Let them Buy Souvenirs: As a father of pervasive cheapness, the process of purchasing souvenirs is generally a source of reliable disgust that ends with me lecturing my 6-year-old in public about why he in no way requires a $15 two-inch-tall dinosaur toy. And yet, nothing makes children quite as happy as random stuff picked up in gift shops. Despite their best efforts to appear otherwise, gift shops do offer quick, reasonably expensive options. Fight your natural impulse to avoid paying for garbage and chalk it up to the price of a smile.

Bring Little Surprises: In the same way that a $5 plastic cast of a brontosaurus will probably end up more of a memory than you could possibly imagine, getting a little surprise in the middle of a trip will be a shockingly memorable memento.
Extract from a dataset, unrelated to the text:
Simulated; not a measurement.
{"formula": "Y3Rh4Zn", "space_group": "P4/mmm", "property": "plasma frequency and Fermi velocity", "method": {"name": "r²SCAN", "program": "The DFT code and BoltzTraP2 26.3.1", "known_error": "In our tests on 28 metals, its plasma frequencies missed the measured ones by 13% in the median and were mostly too high, most of all in the magnets Fe and FeSn, at 1.7 and 2.6 times the measured."}, "notes": ["BoltzTraP2 interpolated the bands from 2240 irreducible k-points. The sums over the Fermi surface are at 300 K, without spin–orbit coupling. The plasma frequency is Drude's, unscreened. All electrons are taken to have one mean free path λ, which isn't calculated. Correlations that make electrons heavier are left out."], "values": {"plasma_frequency_eV": 4.51, "rms_fermi_velocity_1e5_m_per_s": 6.6, "resistivity_times_mean_free_path_1e-16_ohm_m2": 16.7, "lowest_plasma_frequency_eV": 4.43, "highest_plasma_frequency_eV": 4.68, "resistivity_times_mean_free_path_along_best_axis_1e-16_ohm_m2": 16.0, "resistivity_times_mean_free_path_along_worst_axis_1e-16_ohm_m2": 17.1}, "structure": {"cell": {"a": 3.339, "c": 13.055}, "sites": [["Y", "1a", 0, 0, 0], ["Y", "2g", 0, 0, 0.2673], ["Rh", "2h", 0.5, 0.5, 0.1322], ["Rh", "2h", 0.5, 0.5, 0.3964], ["Zn", "1b", 0, 0, 0.5]], "relaxed_in": "r²SCAN", "starting_structure": "a calculated one from the Alexandria database"}, "ground_state": {"method": "r²SCAN", "program": "dft", "energy_above_hull_meV_per_atom": 55, "magnetic_order": "none"}, "notes_on_the_results": {"notes": ["The plasma frequency is 4.43 eV in the ab plane and 4.68 along c, with a root mean square of 4.51. On their own k-mesh, these sums have 0.33 states per eV and atom at the Fermi level.", "The resistivity times λ is 17.1 × 10⁻¹⁶ Ω m² in the ab plane and 16.0 along c, with a harmonic mean of 16.7."]}, "run_times": {"this_property": ["r²SCAN single point with band energies, 2 runs (8 atoms, 288 k-points): 24 s (bands at 63 k-points) and 35 s (bands at 156 k-points) on 4 vCPUs (Intel Xeon).", "r²SCAN single point with band energies, 8 runs (8 atoms, 288 k-points): from 11 s (bands at 1,120 k-points) to 44 s (bands at 320 k-points) on 16 vCPUs, summing to 2.5 min.", "BoltzTraP2, band interpolation and Boltzmann transport, 5 runs (8 atoms): from 9 s (7 bands, 63 irreducible k-points) to 46 s (8 bands, 2,240 irreducible k-points) on 4 vCPUs (AMD EPYC), summing to 99 s.", "Together these used 51 vCPU-minutes."]}}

For the Love of God, Slow Down: It is customary, if not required, for American parents to want to maximize their fleeting vacation days by jamming as much irrational activity as possible into their down time. (Your humble author was once force-marched into the 12:30 a.m. showing of the Hall of Presidents because, as his dad accurately yet hideously pointed out, the park was not closed yet. I contend to this day that it’s why I hate history.) This, of course, is the opposite of vacation. If you’re late to your destination, who cares. If you miss a dinner reservation, it’s fine. If you don’t make it to every last corner of the theme park, everyone will survive. Breathe deep, and remember that this is one of the rare breaks you get from commuting, the Internet and the news. And when you get back home, try to keep a little of that mindset with you.